Has the following scenario ever happened to you? After you have
mixed, proofed, and shaped your bread dough, you walk away to do
another task while the dough undergoes its final rise. One thing
leads to another, until a sudden panic strikes: you forgot about
the dough.
You rush back into the kitchen only to see a monster loaf that
towers over the loaf pan, threatening to subsume the entire
countertop. You immediately stick it in the oven, hoping for the
best, only to have those hopes dashed when the dough deflates,
leaving a sunken loaf. It doesn't have to end that way, says PJ
Hamel of King Arthur Flour. She walks us through the steps of how to save over-proofed dough.
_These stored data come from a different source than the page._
Calculated properties

Within r²SCAN, Ba<sub>2</sub>AlInO<sub>5</sub> (barium aluminum indium oxide) (Fmm2, no. 42) is found to have a highest zone-centre vibration of the computed cell of 815.8 cm⁻¹.

AlGa<sub>7</sub>N<sub>8</sub> (aluminum gallium nitride) (P3m1, no. 156) was studied in GGA-PBEsol, where its highest zone-centre vibration of the computed cell equals 701.0 cm⁻¹ and its energy of mixing from AlN and GaN in the P63mc structure equals 1.987 meV/atom.

Within r²SCAN, aluminium monoxide (AlO) (I4/mmm, no. 139) is found to have a highest zone-centre vibration of the computed cell of 744.2 cm⁻¹.

Within MACE-MPA-0+D3(BJ) (machine-learned potential), KLiNb2O6 (R3) is found to have a highest zone-centre vibration of the computed cell of 880.0 cm⁻¹.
DFT results

Ba2ZrTiO6 (Amm2) | rigid-ion Morse (force field) (remark: doubtful) | volume: 13.9 Å³ per atom
B2 CaPd | MACE-MPA-0 (machine-learned potential) | volume: 21.9 Å³ per atom
rock salt BaSe (Fm-3m, no. 225) | rSCAN | volume: 36.6 Å³ per atom; vs observed: volume 35.94 Å³/atom (diffraction)
Ge4S2SeTe (Pm, no. 6) | LDA | volume: 21.7 Å³ per atom
La3Ni5Ge (Imma, no. 74) | PBE | volume: 18.5 Å³ per atom
W2GeSi3 (I4_1md, no. 109) | MACE-MPA-0 (machine-learned potential) | volume: 13.9 Å³ per atom
Sr3InNiO6 (R-3c) | PBE+U | volume: 14.1 Å³ per atom
LuBi2O4Cl (P4/mmm), -1% biaxial strain in the (001) plane | PBE | volume: 16.6 Å³ per atom; vs observed: unstrained LuBi2O4Cl (P4/mmm): volume 16.18 Å³/atom (diffraction)
Ti4GaAl3 (Cmmm, no. 65) | r2SCAN | volume: 15.9 Å³ per atom
Hg3S2Te (C2, no. 5), P1 order with 27% unlike pairs | MACE-MPA-0+D3(BJ) (machine-learned potential) | volume: 26.2 Å³ per atom
PtNi4Si5 (P4/mmm, no. 123) | PBE | volume: 12.1 Å³ per atom
Ag2Al2SeS3 (C2, no. 5), +1.5% biaxial strain in the (001) plane | PBEsol | volume: 21.7 Å³ per atom
W2S3Se (P3m1, no. 156), -0.5% biaxial strain in the (0001) plane | PBE+D3(BJ) | volume: 17.8 Å³ per atom
AlBN2 (R3m), -2% biaxial strain in the (0001) plane | PET-OMat-S (machine-learned potential) | volume: 8.1 Å³ per atom
Co3Au3Sn2 (Amm2, no. 38), -3% uniaxial strain along [100] | PBEsol | volume: 16.3 Å³ per atom
YGa3O6 (R3, no. 146) | r²SCAN+D3(BJ)-ATM | volume: 10.6 Å³ per atom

r2SCAN with HSE06 band edges gives a missing O atom in ilmenite MgSnO3 (remark: further charges may be stable) an unpaired-electron count n_unp at a net charge of +2 of 0.00, an unpaired-electron count n_unp at a net charge of +1 of 1 and an unpaired-electron count n_unp at a net charge of 0 of 0.00.

r2SCAN with HSE06 band edges gives Sb-site W in ZnSb2O6 in #136 (remark: further charges may be stable) an unpaired-electron count n_unp at a net charge of +1 of 0.00 and an unpaired-electron count n_unp at a net charge of 0 of 1.

r2SCAN with HSE06 band edges gives a missing Na atom in pectolite (NaCa2Si3O8(OH)) (remark: further charges may be stable) an unpaired-electron count n_unp at a net charge of 0 of 1 and an unpaired-electron count n_unp at a net charge of -1 of 0.00.

r2SCAN with HSE06 band edges gives a missing F atom in BaAlF5 in #14 (Wyckoff 4e, x = 0.43, y = 0.62, z = 0.45) an unpaired-electron count n_unp at a net charge of +1 of 0.00, an unpaired-electron count n_unp at a net charge of 0 of 1 and an unpaired-electron count n_unp at a net charge of -1 of 0.00.

r2SCAN with HSE06 band edges gives O vacancy in Sc3GaO6 in R-3 (site 18f at 0.03 0.21 0.4) (remark: further charges may be stable) an unpaired-electron count n_unp at a net charge of +2 of 0.00, an unpaired-electron count n_unp at a net charge of +1 of 1 and an unpaired-electron count n_unp at a net charge of 0 of 0.00.

r2SCAN with HSE06 band edges predicts that Sb-site W in double perovskite Ba2DySbO6 (remark: further charges may be stable) has an unpaired-electron count n_unp at a net charge of +1 of 0.00, an unpaired-electron count n_unp at a net charge of 0 of 1 and an unpaired-electron count n_unp at a net charge of -1 of 2.

r2SCAN with HSE06 band edges gives Y-site Mg in Gd2S3-type Y2O3 in #62 (multiplicity 4, Wyckoff letter c, fractional position 0.18, 0.25, 0.2) an unpaired-electron count n_unp at a net charge of +1 of 0.00, an unpaired-electron count n_unp at a net charge of 0 of 1 and an unpaired-electron count n_unp at a net charge of -1 of 0.00.

r2SCAN with HSE06 band edges predicts that In-site Mg in Ca3In2Si3O12 garnet (remark: further charges may be stable) has an unpaired-electron count n_unp at a net charge of 0 of 1 and an unpaired-electron count n_unp at a net charge of -1 of 0.00.

r2SCAN with HSE06 band edges gives Cl on S's site in FePS in P21/c an unpaired-electron count n_unp at a net charge of +1 of 0.00 and an unpaired-electron count n_unp at a net charge of 0 of 1.

r2SCAN with HSE06 band edges predicts that V on Ta's site in Aurivillius-phase SrBi2Ta2O9 in Cmc21 (remark: further charges may be stable) has an unpaired-electron count n_unp at a net charge of +2 of 0.00, an unpaired-electron count n_unp at a net charge of 0 of 0.00, an unpaired-electron count n_unp at a net charge of -1 of 1 and an unpaired-electron count n_unp at a net charge of -2 of 2.

r2SCAN+rVV10 with HSE06 band edges predicts that interstitial H in 2H-WSe2 in P63/mmc has an unpaired-electron count n_unp at a net charge of +1 of 0.00, an unpaired-electron count n_unp at a net charge of 0 of 1 and an unpaired-electron count n_unp at a net charge of -1 of 0.00.

r2SCAN+rVV10 with HSE06 band edges gives I-site O in Rb3Tl2I5 in #12 (multiplicity 2, Wyckoff letter c, fractional position 0, 0, 0.5) an unpaired-electron count n_unp at a net charge of +1 of 0.00, an unpaired-electron count n_unp at a net charge of 0 of 1 and an unpaired-electron count n_unp at a net charge of -1 of 0.00.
Calculated properties

ScInO3 in R3c by LAK (remark: doubtful: it includes the strain energy of another functional's geometry) => ΔEf -2.92 eV atom⁻¹
Mg₂Ag₃In₃ in P6̄m2 by PBE => ΔEf -0.08 eV atom⁻¹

r²SCAN predicts that tetragonal strontium gold germanide (SrAu3Ge) (space group P4/nmm) has a room-temperature resistivity of 59.0 μΩ·cm.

Within DFT-PBEsol, cubic WFeCoSi (F-43m, cubic) (on the lattice of NbFeCoSi) (remark: without LO-TO splitting) is found to have a highest zone-center phonon of 276 cm⁻¹.
Within hybrid DFT (HSE06), tetragonal MgNbCo2 (P4/mmm, tetragonal) (on the lattice of MgNbPt2) (remark: without LO-TO splitting) is found to have a highest zone-center phonon of 232 cm⁻¹.
cubic MgInGa4S8 (F-43m, cubic) (-3% uniaxial strain along [111]) was studied in CHGNet 0.3.0 (machine-learned potential) (remark: without LO-TO splitting), where its highest zone-center phonon equals 319 cm⁻¹.
NbCoGa2 (P4/mmm) (-2% uniaxial strain along [100]) was studied in DFT (r2SCAN) (remark: without LO-TO splitting), where its highest zone-center phonon equals 256 cm⁻¹.
TiSi3C4 (Pmm2) (+0.5% biaxial strain in the (001) plane) was studied in DFT-PBEsol (remark: without LO-TO splitting), where its highest zone-center phonon equals 823 cm⁻¹.
cubic Mn2CoAl (F-43m, cubic) (+1% uniaxial strain along [001], other dimensions held) was studied in DFT-PBEsol (remark: doubtful; without LO-TO splitting), where its highest zone-center phonon equals 376 cm⁻¹.
cubic TiAl3 (+1% uniaxial strain along [110], other dimensions held) was studied in PET-OMAD-S (machine-learned potential) (remark: without LO-TO splitting), where its highest zone-center phonon equals 335 cm⁻¹.
Within DFT-PBEsol, rhombohedral MgCdZn3Se5 (R3m, rhombohedral) (remark: without LO-TO splitting) is found to have a highest zone-center phonon of 314 cm⁻¹.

compound  symmetry  functional  remark  alloy formation enthalpy from the Pmm2 parent compounds SnGe2C and SnGe2Si [meV/atom]
Sn2Ge4SiC  Fmm2  SevenNet-l3i5 (machine-learned potential)  doubtful: the cell and its end members may not have kept one structure  62.63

Task: estimate the HSE12s result for the (10-10) surface of Ag2CrO2 in P-3m1 (10.1 Å film).
Answer: largest atomic spin magnetic moment 2.631 Bohr magnetons

Task: estimate the r²SCAN+rVV10 result for the (001) surface of γ-MnO2 in C2/m (19.6 Å film) (remark: not the ground state).
Answer: largest atomic spin magnetic moment 2.681 Bohr magnetons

DFT results

BCl3 on the 2×1 reconstructed Ge(100) surface terminated by one H per dimer atom, 0.78 intact molecules per nm² by r²SCAN+rVV10 -> shortest bond length between an B atom of the adsorbate and an H atom of the surface 1.44 Å, largest B-Cl bond length change upon adsorption 0.068 Å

Q: What does r²SCAN on r²SCAN+rVV10 geometries give for a surface Al atom (bonded to 3 O, and to Cl of the adsorbate; 0.5 Å above the adsorbate-free surface's top heavy atom) beside reacted Si2Cl6 (split into Cl5Si2 (on Al and O) and Cl (on Al)) on bare alpha-Al2O3 (0001) (coverage 0.73 × 10¹⁴ cm⁻²) (remark: other products may be lower)?
A: The Bader charge on Al in the ground state is 2.46 e and the net Bader charge of the core-ionized aluminum atom, core-hole charge included is 2.88 e.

With GGA-PBEsol, we obtain for a neutral missing Al atom (site 1 of 6) in GaAl₆N₃P₄ in R3m (supercell size: 42 atoms) (remark: doubtful) a net μ_spin per cell of 0.289 μB and a largest single-site spin moment (m_max) of 0.047 μB.

Calculations on a neutral missing Sc atom in ScCr₂AlO₆ in R3 (supercell size: 40 atoms) with GGA-PBEsol yield a net μ_spin per cell of 21 μB and a largest single-site spin moment (m_max) of 2.496 μB.

With TASK, we obtain for neutral interstitial Rb in RbMgIrCl₆ in P312 (supercell size: 27 atoms) a net μ_spin per cell of 1 μB and a largest single-site spin moment (m_max) of 0.255 μB.

With r²SCAN, we obtain for substitutional As on the O site (site 2 of 7) in magnesium pyrovanadate in P-1 (7.14% As-doped) a net μ_spin per cell of 1.001 μB and a largest single-site spin moment (m_max) of 0.892 μB.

Hamel says that if your dough rises too far, you can usually
rescue it by gently deflating the dough, reshaping it, and
returning it to the loaf pan. She notes that most yeasts have
enough oomph for a third rise, with the exception of rapid-rise
yeast (not to be confused with instant yeast, which should be okay
for a third rise).
The third rise will take far less time than the previous one, so
don't walk away from this one. According to Hamel, the rise may
take as little as 20 minutes. She shows side-by-side photos of a
loaf baked using the normal two rises and a loaf that was
over-proofed and rescued. The over-proofed loaf actually ended up
just a tiny bit higher in the end. That's a lot better than the
loaf baked straight from an over-proofed state - it couldn't
sustain the rise and collapsed in the oven.